Wasserstein Distance (Earth Mover’s Distance)

Created: 2019-05-01 Last updated: 2020-04-08 Read time: 2 min

まとめ

The Wasserstein distance measures the cost of moving probability mass to transform one distribution into another.
We demonstrate the computation in 1D and introduce common approximations for multidimensional cases.
Practical notes on normalization, computation cost, and parameter tuning are discussed.

1. Definition and Intuition #

For one-dimensional discrete distributions $P$ and $Q$, the 1-Wasserstein distance can be written using their cumulative distribution functions (CDFs):

$$ W_1(P, Q) = \int_{-\infty}^{\infty} |F_P(x) - F_Q(x)| , dx $$

In higher dimensions, it is formulated as an optimal transport problem — finding the minimum cost required to move one distribution’s mass to match another.
Unlike simple mean-based metrics, it reflects both differences in location and shape.

2. Computing in Python #

import numpy as np
from scipy.stats import wasserstein_distance

x = np.random.normal(0, 1, size=1_000)
y = np.random.normal(1, 1.5, size=1_000)

dist = wasserstein_distance(x, y)

print(f"Wasserstein distance: {dist:.3f}")

scipy.stats.wasserstein_distance computes the 1D Wasserstein distance.
For multidimensional data, approximate methods like the Sinkhorn distance from the POT (Python Optimal Transport) library are commonly used in practice.

3. Key Characteristics #

Sensitive to distribution shape: Even if means are equal, differences in variance or multimodality increase the distance.
Robustness: Unlike KL divergence, it remains finite when supports don’t overlap and is less sensitive to outliers.
Computation cost: Becomes expensive in high dimensions — regularized methods such as Sinkhorn iterations help speed it up.

4. Practical Applications #

Generative model evaluation: Quantify the overall difference between generated and real data distributions.
Quality inspection & simulation: Capture differences in full histograms rather than just summary statistics.
Time-series monitoring: Track distribution shifts across periods and trigger alerts when thresholds are exceeded.

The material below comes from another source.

Calculated properties

Calculations on tetragonal Sn7Ir2Ca in I4/mmm with HSE06 yield a calculated bandgap of 0.00 eV. Calculations on NiTi in P-3 (+2.25% shear strain between [0001] and [1-100]) with HISS yield a calculated bandgap of 0.00 eV. When unstrained NiTi (phase not stated) is measured, the band gap is 0 eV (metallic, no gap). With HSE06, we obtain for rhombohedral Pt2Ge3Se5 in R-3m (at 3 GPa) a calculated bandgap of 0.00 eV. Calculations on Ca2CuAgCoO2S2 in I-4m2 with HSE06 (remark: doubtful: the run may have ended in a false, metastable or unconverged electronic or spin state) yield a calculated bandgap of 0.00 eV. With HSE06, we obtain for hexagonal GaNi2Ca in P6_3/mmc (at the lattice parameters of LaNi2Ga) a calculated bandgap of 0.00 eV. Calculations on MnC18N5H16O4 in P-1 (+1.5% uniaxial strain along [001]) with PBEsol+DMFT yield a calculated bandgap of 2.03 eV. With PBEsol, we obtain for tetragonal cobalt monoboride in I4_1/amd ((001)-plane biaxial strain: -0.5%) a calculated bandgap of 0.00 eV. Experiment gives unstrained CoB (Pnma) a band gap of 0 eV (a metal, no gap). Calculations on hexagonal Ti3C2As in P6_3/mmc ((10-10)-plane biaxial strain: -3%) with HSE06 yield a calculated bandgap of 0.00 eV. Calculations on monoclinic Cd3PCl3 in Pm (at the lattice parameters of Cd3AsCl3) with DD-PBE0 yield a calculated bandgap of 2.92 eV. Experimentally, unstrained Cd3PCl3 (phase not stated) has an optical gap of 2.7 eV (UV-visible absorption). With HSE06, we obtain for orthorhombic TaBaNO2 in Imma a calculated bandgap of 1.38 eV. Measurements on TaBaNO2 (perovskite, Pm-3m) find an optical gap of 1.9 eV (powder, 298 K, diffuse reflectance onset). Calculations on orthorhombic Nb11Ti in Cmmm (ε = -3% along [100], all other strain components zero) with r2SCAN+SOC yield a calculated bandgap of 0.00 eV. With r2SCAN, we obtain for tetragonal Hg2ZrSb in I-4m2 ((001)-plane biaxial strain: -1.6%) a calculated bandgap of 0.00 eV. Calculations on tetragonal lithium tetrathioantimonate in I4/mmm with r2SCAN yield a calculated bandgap of 0.00 eV. With DD-r2SCANH, we obtain for tetragonal carbon diselenide in P4_2/mnm a calculated bandgap of 4.61 eV. Calculations on tetragonal MoIn2O6 in I-42m with HSE06 yield a calculated bandgap of 3.54 eV. Calculations on rhombohedral cadmium metastannate in R-3 (at 10 GPa) with PBEsol yield a calculated bandgap of 1.33 eV. As measured, CdSnO3 (ilmenite, R-3) at ambient pressure has a band gap of 3.07 eV. Calculations on monoclinic AsSb3S3Te3 in Pm with evGW0@r2SCAN yield a calculated bandgap of 0.38 eV. With HSE06@PBE, we obtain for Pb3SnHf2O9 in P4/mmm (at 1.5 GPa) a calculated bandgap of 3.61 eV. Calculations on Ir2Ga5 in C2/c (-3% uniaxial strain along [010], other dimensions held) with r2SCAN+SOC yield a calculated bandgap of 0.00 eV. Calculations on triclinic C5H4N2O3S2 in P-1 (at 2 GPa) with HSE06+D3 yield a calculated bandgap of 3.00 eV. Calculations on hexagonal Sc5Ge3 in P6_3/mcm (+1.6% [1-100] uniaxial strain) with HISS yield a calculated bandgap of 0.00 eV. With PBEsol, we obtain for CsCl-type AlIr a calculated bandgap of 0.00 eV. With SCAN, we obtain for trigonal Mg2PbSnSe2Te2 in P3m1 a calculated bandgap of 1.12 eV. With HSE06+D3(BJ), we obtain for 1T-SiTe2 in P-3m1 (-1.5% uniaxial strain along [11-20]) a calculated bandgap of 0.00 eV. Calculations on rhombohedral Al3GaY3P7 in R3m (at the lattice parameters of In3GaAl3P7) with HSE06 yield a calculated bandgap of 1.79 eV. With r2SCAN, we obtain for tetragonal Al2Co3Cu in P4/mmm (remark: doubtful: it relaxed to a cell whose proportions differ from the given one's by over 8%) a calculated bandgap of 0.00 eV. Calculations on tetragonal Al5AgCu4 in P4/mmm (-1.2% [110] uniaxial strain) with HSEsol yield a calculated bandgap of 0.00 eV. Calculations on B19 IrW (strained +3.38% in shear between [001] and [100]) with HSE06 yield a calculated bandgap of 0.00 eV. With HSE06, we obtain for tetragonal Ni2LaSi2N in P4/mmm a calculated bandgap of 0.00 eV. Calculations on Ag2Al in Pmmn (-1.5% biaxial strain in the (001) plane, other dimensions held) with HSE06 yield a calculated bandgap of 0.00 eV. Calculations on orthorhombic ordered Hf0.5Ti0.5Cr2 in Pmma (-4.5% [100] uniaxial strain) with HSE06 yield a calculated bandgap of 0.00 eV. Calculations on triclinic C22H12Se4 in P-1 with HSE06+D3(BJ) yield a calculated bandgap of 2.23 eV.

5. Practical Considerations #

Because the metric scales with data magnitude, standardizing or normalizing inputs improves interpretability.
Small Wasserstein distance does not necessarily imply identical mean or variance — use in combination with other metrics.
Sinkhorn regularization parameters influence results; tune them based on comparison goals.

Summary #

The Wasserstein distance measures distributional differences by accounting for both position and shape.
It is easy to compute in 1D and can be approximated efficiently in higher dimensions.
Combining it with KL or JS divergence provides a more comprehensive view of distributional shifts.